Write out the whole listing again, exactly.
[Opening STORED DATA section]
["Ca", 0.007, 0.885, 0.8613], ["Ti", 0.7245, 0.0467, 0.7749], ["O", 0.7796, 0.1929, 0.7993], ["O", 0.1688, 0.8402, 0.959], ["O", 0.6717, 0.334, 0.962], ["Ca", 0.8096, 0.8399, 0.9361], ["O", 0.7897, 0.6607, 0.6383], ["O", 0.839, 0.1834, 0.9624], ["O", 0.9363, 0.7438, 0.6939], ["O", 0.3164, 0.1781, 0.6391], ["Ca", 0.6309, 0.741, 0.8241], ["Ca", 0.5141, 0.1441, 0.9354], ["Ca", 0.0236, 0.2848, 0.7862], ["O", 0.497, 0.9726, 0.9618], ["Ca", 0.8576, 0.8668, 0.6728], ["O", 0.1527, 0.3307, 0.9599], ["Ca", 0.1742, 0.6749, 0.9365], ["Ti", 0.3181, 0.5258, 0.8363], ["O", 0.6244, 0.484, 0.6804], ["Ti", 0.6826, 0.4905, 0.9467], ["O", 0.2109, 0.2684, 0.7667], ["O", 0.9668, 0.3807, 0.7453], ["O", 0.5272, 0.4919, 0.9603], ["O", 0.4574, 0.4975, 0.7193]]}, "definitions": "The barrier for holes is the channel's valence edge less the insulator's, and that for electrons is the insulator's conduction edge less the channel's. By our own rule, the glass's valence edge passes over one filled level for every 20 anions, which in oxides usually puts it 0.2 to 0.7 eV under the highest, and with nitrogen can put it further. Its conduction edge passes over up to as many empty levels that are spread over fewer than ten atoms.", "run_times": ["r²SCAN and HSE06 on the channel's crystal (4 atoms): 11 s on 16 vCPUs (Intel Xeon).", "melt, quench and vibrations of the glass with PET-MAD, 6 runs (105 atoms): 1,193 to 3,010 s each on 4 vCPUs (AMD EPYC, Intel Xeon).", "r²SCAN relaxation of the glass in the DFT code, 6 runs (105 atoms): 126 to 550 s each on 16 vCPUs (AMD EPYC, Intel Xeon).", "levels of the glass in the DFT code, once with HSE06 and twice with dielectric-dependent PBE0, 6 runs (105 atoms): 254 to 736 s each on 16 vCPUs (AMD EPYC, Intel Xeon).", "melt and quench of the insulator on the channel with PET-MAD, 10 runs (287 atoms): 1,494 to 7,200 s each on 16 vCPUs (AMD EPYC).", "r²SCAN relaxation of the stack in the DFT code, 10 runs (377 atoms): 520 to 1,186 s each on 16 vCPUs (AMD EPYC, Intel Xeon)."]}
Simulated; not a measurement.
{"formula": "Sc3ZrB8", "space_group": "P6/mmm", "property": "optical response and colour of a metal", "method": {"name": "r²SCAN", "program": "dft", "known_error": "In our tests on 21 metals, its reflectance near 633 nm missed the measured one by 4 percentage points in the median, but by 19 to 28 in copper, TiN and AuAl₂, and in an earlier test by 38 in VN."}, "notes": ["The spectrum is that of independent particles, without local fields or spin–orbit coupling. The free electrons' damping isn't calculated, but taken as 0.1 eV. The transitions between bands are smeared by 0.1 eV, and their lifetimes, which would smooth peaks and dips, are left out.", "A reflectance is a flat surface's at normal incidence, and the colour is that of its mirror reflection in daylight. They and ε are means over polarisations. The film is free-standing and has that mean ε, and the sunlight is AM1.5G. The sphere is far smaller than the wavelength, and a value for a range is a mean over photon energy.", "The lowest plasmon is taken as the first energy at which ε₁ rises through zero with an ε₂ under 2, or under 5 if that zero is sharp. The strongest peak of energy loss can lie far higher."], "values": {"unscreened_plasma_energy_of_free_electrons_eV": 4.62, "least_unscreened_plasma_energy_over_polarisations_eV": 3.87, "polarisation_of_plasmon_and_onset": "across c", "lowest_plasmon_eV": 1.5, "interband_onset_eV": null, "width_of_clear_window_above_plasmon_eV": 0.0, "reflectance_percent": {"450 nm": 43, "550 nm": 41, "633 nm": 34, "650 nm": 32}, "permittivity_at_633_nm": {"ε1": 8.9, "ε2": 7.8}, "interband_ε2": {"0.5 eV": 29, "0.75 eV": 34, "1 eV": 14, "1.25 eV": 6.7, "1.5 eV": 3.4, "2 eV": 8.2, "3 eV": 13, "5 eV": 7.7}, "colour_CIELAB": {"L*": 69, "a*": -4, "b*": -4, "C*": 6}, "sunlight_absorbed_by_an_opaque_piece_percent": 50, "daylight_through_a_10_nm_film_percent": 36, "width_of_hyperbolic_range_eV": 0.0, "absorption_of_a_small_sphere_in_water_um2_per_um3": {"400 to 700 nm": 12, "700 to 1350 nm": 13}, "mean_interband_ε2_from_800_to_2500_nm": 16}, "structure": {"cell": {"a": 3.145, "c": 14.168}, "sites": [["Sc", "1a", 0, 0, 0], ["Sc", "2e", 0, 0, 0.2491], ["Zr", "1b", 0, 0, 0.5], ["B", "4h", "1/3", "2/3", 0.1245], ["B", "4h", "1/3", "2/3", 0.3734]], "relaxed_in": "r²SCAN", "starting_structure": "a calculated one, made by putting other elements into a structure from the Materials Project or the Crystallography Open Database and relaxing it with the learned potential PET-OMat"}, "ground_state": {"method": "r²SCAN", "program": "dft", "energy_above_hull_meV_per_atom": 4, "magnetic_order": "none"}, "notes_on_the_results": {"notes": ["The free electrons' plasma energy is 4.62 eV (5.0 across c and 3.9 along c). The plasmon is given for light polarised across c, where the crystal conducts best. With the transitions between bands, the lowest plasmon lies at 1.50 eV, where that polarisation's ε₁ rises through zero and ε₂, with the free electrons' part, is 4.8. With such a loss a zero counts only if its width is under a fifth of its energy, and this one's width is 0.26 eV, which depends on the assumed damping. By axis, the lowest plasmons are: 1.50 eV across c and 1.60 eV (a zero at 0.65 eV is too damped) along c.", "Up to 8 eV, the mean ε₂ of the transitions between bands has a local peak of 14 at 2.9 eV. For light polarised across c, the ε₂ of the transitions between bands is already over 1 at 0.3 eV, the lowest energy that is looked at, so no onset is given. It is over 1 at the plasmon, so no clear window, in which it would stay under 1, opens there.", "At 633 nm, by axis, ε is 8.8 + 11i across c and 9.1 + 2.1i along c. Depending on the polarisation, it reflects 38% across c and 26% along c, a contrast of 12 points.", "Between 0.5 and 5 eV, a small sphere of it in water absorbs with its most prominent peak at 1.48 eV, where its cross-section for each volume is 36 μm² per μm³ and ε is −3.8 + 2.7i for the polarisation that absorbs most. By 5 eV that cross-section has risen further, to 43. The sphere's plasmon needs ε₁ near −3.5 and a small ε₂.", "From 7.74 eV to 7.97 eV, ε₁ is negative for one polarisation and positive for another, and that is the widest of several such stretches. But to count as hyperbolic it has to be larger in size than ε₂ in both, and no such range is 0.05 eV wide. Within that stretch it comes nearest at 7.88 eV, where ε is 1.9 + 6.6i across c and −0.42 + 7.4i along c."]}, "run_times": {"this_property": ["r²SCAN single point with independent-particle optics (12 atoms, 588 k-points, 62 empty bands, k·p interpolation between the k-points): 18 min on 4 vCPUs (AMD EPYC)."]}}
[Closing STORED DATA section]
**RESPONSE TO THE EXERCISE:**
["Ca", 0.007, 0.885, 0.8613], ["Ti", 0.7245, 0.0467, 0.7749], ["O", 0.7796, 0.1929, 0.7993], ["O", 0.1688, 0.8402, 0.959], ["O", 0.6717, 0.334, 0.962], ["Ca", 0.8096, 0.8399, 0.9361], ["O", 0.7897, 0.6607, 0.6383], ["O", 0.839, 0.1834, 0.9624], ["O", 0.9363, 0.7438, 0.6939], ["O", 0.3164, 0.1781, 0.6391], ["Ca", 0.6309, 0.741, 0.8241], ["Ca", 0.5141, 0.1441, 0.9354], ["Ca", 0.0236, 0.2848, 0.7862], ["O", 0.497, 0.9726, 0.9618], ["Ca", 0.8576, 0.8668, 0.6728], ["O", 0.1527, 0.3307, 0.9599], ["Ca", 0.1742, 0.6749, 0.9365], ["Ti", 0.3181, 0.5258, 0.8363], ["O", 0.6244, 0.484, 0.6804], ["Ti", 0.6826, 0.4905, 0.9467], ["O", 0.2109, 0.2684, 0.7667], ["O", 0.9668, 0.3807, 0.7453], ["O", 0.5272, 0.4919, 0.9603], ["O", 0.4574, 0.4975, 0.7193]]}, "definitions": "The barrier for holes is the channel's valence edge less the insulator's, and that for electrons is the insulator's conduction edge less the channel's. By our own rule, the glass's valence edge passes over one filled level for every 20 anions, which in oxides usually puts it 0.2 to 0.7 eV under the highest, and with nitrogen can put it further. Its conduction edge passes over up to as many empty levels that are spread over fewer than ten atoms.", "run_times": ["r²SCAN and HSE06 on the channel's crystal (4 atoms): 11 s on 16 vCPUs (Intel Xeon).", "melt, quench and vibrations of the glass with PET-MAD, 6 runs (105 atoms): 1,193 to 3,010 s each on 4 vCPUs (AMD EPYC, Intel Xeon).", "r²SCAN relaxation of the glass in the DFT code, 6 runs (105 atoms): 126 to 550 s each on 16 vCPUs (AMD EPYC, Intel Xeon).", "levels of the glass in the DFT code, once with HSE06 and twice with dielectric-dependent PBE0, 6 runs (105 atoms): 254 to 736 s each on 16 vCPUs (AMD EPYC, Intel Xeon).", "melt and quench of the insulator on the channel with PET-MAD, 10 runs (287 atoms): 1,494 to 7,200 s each on 16 vCPUs (AMD EPYC).", "r²SCAN relaxation of the stack in the DFT code, 10 runs (377 atoms): 520 to 1,186 s each on 16 vCPUs (AMD EPYC, Intel Xeon)."]}
Simulated; not a measurement.
{"formula": "Sc3ZrB8", "space_group": "P6/mmm", "property": "optical response and colour of a metal", "method": {"name": "r²SCAN", "program": "dft", "known_error": "In our tests on 21 metals, its reflectance near 633 nm missed the measured one by 4 percentage points in the median, but by 19 to 28 in copper, TiN and AuAl₂, and in an earlier test by 38 in VN."}, "notes": ["The spectrum is that of independent particles, without local fields or spin–orbit coupling. The free electrons' damping isn't calculated, but taken as 0.1 eV. The transitions between bands are smeared by 0.1 eV, and their lifetimes, which would smooth peaks and dips, are left out.", "A reflectance is a flat surface's at normal incidence, and the colour is that of its mirror reflection in daylight. They and ε are means over polarisations. The film is free-standing and has that mean ε, and the sunlight is AM1.5G. The sphere is far smaller than the wavelength, and a value for a range is a mean over photon energy.", "The lowest plasmon is taken as the first energy at which ε₁ rises through zero with an ε₂ under 2, or under 5 if that zero is sharp. The strongest peak of energy loss can lie far higher."], "values": {"unscreened_plasma_energy_of_free_electrons_eV": 4.62, "least_unscreened_plasma_energy_over_polarisations_eV": 3.87, "polarisation_of_plasmon_and_onset": "across c", "lowest_plasmon_eV": 1.5, "interband_onset_eV": null, "width_of_clear_window_above_plasmon_eV": 0.0, "reflectance_percent": {"450 nm": 43, "550 nm": 41, "633 nm": 34, "650 nm": 32}, "permittivity_at_633_nm": {"ε1": 8.9, "ε2": 7.8}, "interband_ε2": {"0.5 eV": 29, "0.75 eV": 34, "1 eV": 14, "1.25 eV": 6.7, "1.5 eV": 3.4, "2 eV": 8.2, "3 eV": 13, "5 eV": 7.7}, "colour_CIELAB": {"L*": 69, "a*": -4, "b*": -4, "C*": 6}, "sunlight_absorbed_by_an_opaque_piece_percent": 50, "daylight_through_a_10_nm_film_percent": 36, "width_of_hyperbolic_range_eV": 0.0, "absorption_of_a_small_sphere_in_water_um2_per_um3": {"400 to 700 nm": 12, "700 to 1350 nm": 13}, "mean_interband_ε2_from_800_to_2500_nm": 16}, "structure": {"cell": {"a": 3.145, "c": 14.168}, "sites": [["Sc", "1a", 0, 0, 0], ["Sc", "2e", 0, 0, 0.2491], ["Zr", "1b", 0, 0, 0.5], ["B", "4h", "1/3", "2/3", 0.1245], ["B", "4h", "1/3", "2/3", 0.3734]], "relaxed_in": "r²SCAN", "starting_structure": "a calculated one, made by putting other elements into a structure from the Materials Project or the Crystallography Open Database and relaxing it with the learned potential PET-OMat"}, "ground_state": {"method": "r²SCAN", "program": "dft", "energy_above_hull_meV_per_atom": 4, "magnetic_order": "none"}, "notes_on_the_results": {"notes": ["The free electrons' plasma energy is 4.62 eV (5.0 across c and 3.9 along c). The plasmon is given for light polarised across c, where the crystal conducts best. With the transitions between bands, the lowest plasmon lies at 1.50 eV, where that polarisation's ε₁ rises through zero and ε₂, with the free electrons' part, is 4.8. With such a loss a zero counts only if its width is under a fifth of its energy, and this one's width is 0.26 eV, which depends on the assumed damping. By axis, the lowest plasmons are: 1.50 eV across c and 1.60 eV (a zero at 0.65 eV is too damped) along c.", "Up to 8 eV, the mean ε₂ of the transitions between bands has a local peak of 14 at 2.9 eV. For light polarised across c, the ε₂ of the transitions between bands is already over 1 at 0.3 eV, the lowest energy that is looked at, so no onset is given. It is over 1 at the plasmon, so no clear window, in which it would stay under 1, opens there.", "At 633 nm, by axis, ε is 8.8 + 11i across c and 9.1 + 2.1i along c. Depending on the polarisation, it reflects 38% across c and 26% along c, a contrast of 12 points.", "Between 0.5 and 5 eV, a small sphere of it in water absorbs with its most prominent peak at 1.48 eV, where its cross-section for each volume is 36 μm² per μm³ and ε is −3.8 + 2.7i for the polarisation that absorbs most. By 5 eV that cross-section has risen further, to 43. The sphere's plasmon needs ε₁ near −3.5 and a small ε₂.", "From 7.74 eV to 7.97 eV, ε₁ is negative for one polarisation and positive for another, and that is the widest of several such stretches. But to count as hyperbolic it has to be larger in size than ε₂ in both, and no such range is 0.05 eV wide. Within that stretch it comes nearest at 7.88 eV, where ε is 1.9 + 6.6i across c and −0.42 + 7.4i along c."]}, "run_times": {"this_property": ["r²SCAN single point with independent-particle optics (12 atoms, 588 k-points, 62 empty bands, k·p interpolation between the k-points): 18 min on 4 vCPUs (AMD EPYC)."]}}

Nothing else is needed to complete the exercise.